> [Problem statement]
The required answer is each line in the entries below where "volume" occurs.

> [The input]
===============
Simulation summary

formula  space group  system  theory  remark  result  experiment
Cu2O  Pn-3m  +6.75% shear strain between [110] and [001]  r²SCAN  -  average electron effective mass 1.01 m0  unstrained Cu2O (cuprite, Pn-3m): electron mass = 1 m_e (single crystal, 1.2 K, magneto-absorption up to 32 T with exciton level fit)
monoclinic Pb₅S₂I₆  C2/m, no. 12  -  r2SCAN+rVV10  -  unit-cell parameter a 14.44 Å; b-axis length 4.457 Å; cell parameter along the c axis 14.67 Å; density 6.616 g/cm3; average distance from each atom to its closest neighbor 3.007 Å; conventional unit cell angle β 98.06 degrees  a = 14.338, b = 4.437, c = 14.552 Å (single crystal, single-crystal X-ray diffraction, on the paper's own axes), density = 6.79 g/cm³ (X-ray density)
rhombohedral Ti₃Se₅Te  R3, no. 146  on the lattice of Hf3Se5Te  N12  -  theoretical energy band gap 0.00 eV  -
tetragonal niobium oxide arsenate (NbAsO₅)  P4/nmm, no. 129  -  PBEsol  -  volume 13.0 Å3/atom  -
cubic TiNiPtAl  F-43m, no. 216  -  SevenNet-0 (machine-learned potential)  doubtful: it relaxed to a cell whose proportions differ from the given one's by over 8%  minimum optical phonon frequency ω_min at the Γ point (imaginary modes negative) -35.32 cm⁻¹  -
Cs3RbIr2Cl2Br10  Pmm2  -  HSE12  -  largest local magnetic moment (spin contribution) 0.769 μ_B  -
hexagonal CaAuAs  P-62m, no. 189  -  r2SCAN+D3(BJ)  doubtful  D(E) averaged from about 0.2 eV below to about 0.2 eV above EF 0.090 states/eV per atom  -
rhombohedral TiZr₂CrN₄  R3m, no. 160  -  PET-OMat-S (machine-learned potential)  -  formation enthalpy -1.43 eV/atom  -
cubic NbRuCoTi  F-43m, no. 216  -  HSE06  not the ground state  theoretical energy band gap 0.00 eV  -
φ-AgIn2  I4/mcm  -  PBEsol  -  volume 21.8 Å3/atom  volume = 22.17 Å³/atom (diffraction)
monoclinic Mg₂HgZnTe₄  Cm, no. 8  -  PBEsol  -  directional harmonic mean hole mass ⟨1/mh*⟩⁻¹ 0.284 m0  -
tetragonal Al₂Ni  I4₁/amd, no. 141  -  SG4  -  volume 13.9 Å3/atom  -
cubic Rh₇Li  Fm-3m, no. 225  -  BLYP  -  D(E) averaged from about 0.2 eV below to about 0.2 eV above EF 1.319 states/eV per atom  -
ilmenite-type ZnSnO3  R-3  -2% uniaxial strain along [0001]  CHGNet 0.3.0 (machine-learned potential)  -  total energy per atom referenced to zero strain 1.397 meV atom⁻¹; tension-positive uniaxial stress -1.897 GPa  -
ullmannite-type PdSbSe  -  -  r²SCAN  -  volume 21.7 Å3/atom  volume = 21.08 Å³/atom (diffraction)
monoclinic C₂₆H₁₆S₂  P2₁/c, no. 14  -  vdW-DF2  -  theoretical smallest direct gap 2.370 eV  -
hexagonal U₂Fe₃Al  P6₃/mmc, no. 194  -  r²SCAN  doubtful  volume 15.5 Å3/atom  -
CsCdZn3As3  Pmm2  -  PBEsol  -  minimum optical phonon frequency ω_min at the Γ point (imaginary modes negative) -48.69 cm⁻¹; reflectivity at 589 nm 44.85 %; refractive index at a wavelength of 589 nm 4.646; Im(ñ) at 589 nm 1.349; refractive index at a wavelength of 193 nm 0.855; Im(ñ) at 193 nm 1.986  -
ScNiNS  P4/mmm  -  LDA  -  formation enthalpy -1.06 eV/atom  -
tetragonal Cs₂NaLaBr₂Cl₄  I4/mmm, no. 139  -  r²SCAN  -  theoretical energy band gap 5.22 eV  -
trigonal Ga₃AlPAs₃  P3m1, no. 156  -  PBEsol  -  ΘD (elastic) 360.4 K  -
rhombohedral HfTiFe₃Sb₂  R3m, no. 160  -  MACE-MPA-0 (machine-learned potential)  -  bulk modulus B 176 GPa  -
tetragonal strontium aluminum niobate (Sr₂AlNbO₆)  P4/mmm, no. 123  +2% uniaxial strain along [001]  r²SCAN  -  total energy per atom referenced to zero strain 3.195 meV atom⁻¹; tension-positive uniaxial stress 4.418 GPa  -
monoclinic Fe₃Mn₂Pt₄Au₃  P2/m, no. 10  on the lattice of Fe3Mn2Pt4Ni3  PBEsol  -  D(E) averaged from about 0.4 eV below to about 0.4 eV above EF 0.942 states/eV per atom; spin polarisation in the vicinity of the Fermi level -10.85 %; largest local magnetic moment (spin contribution) 2.948 μ_B  -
===============
> [Completed task]
tetragonal niobium oxide arsenate (NbAsO₅)  P4/nmm, no. 129  -  PBEsol  -  volume 13.0 Å3/atom  -
φ-AgIn2  I4/mcm  -  PBEsol  -  volume 21.8 Å3/atom  volume = 22.17 Å³/atom (diffraction)
tetragonal Al₂Ni  I4₁/amd, no. 141  -  SG4  -  volume 13.9 Å3/atom  -
ullmannite-type PdSbSe  -  -  r²SCAN  -  volume 21.7 Å3/atom  volume = 21.08 Å³/atom (diffraction)
hexagonal U₂Fe₃Al  P6₃/mmc, no. 194  -  r²SCAN  doubtful  volume 15.5 Å3/atom  -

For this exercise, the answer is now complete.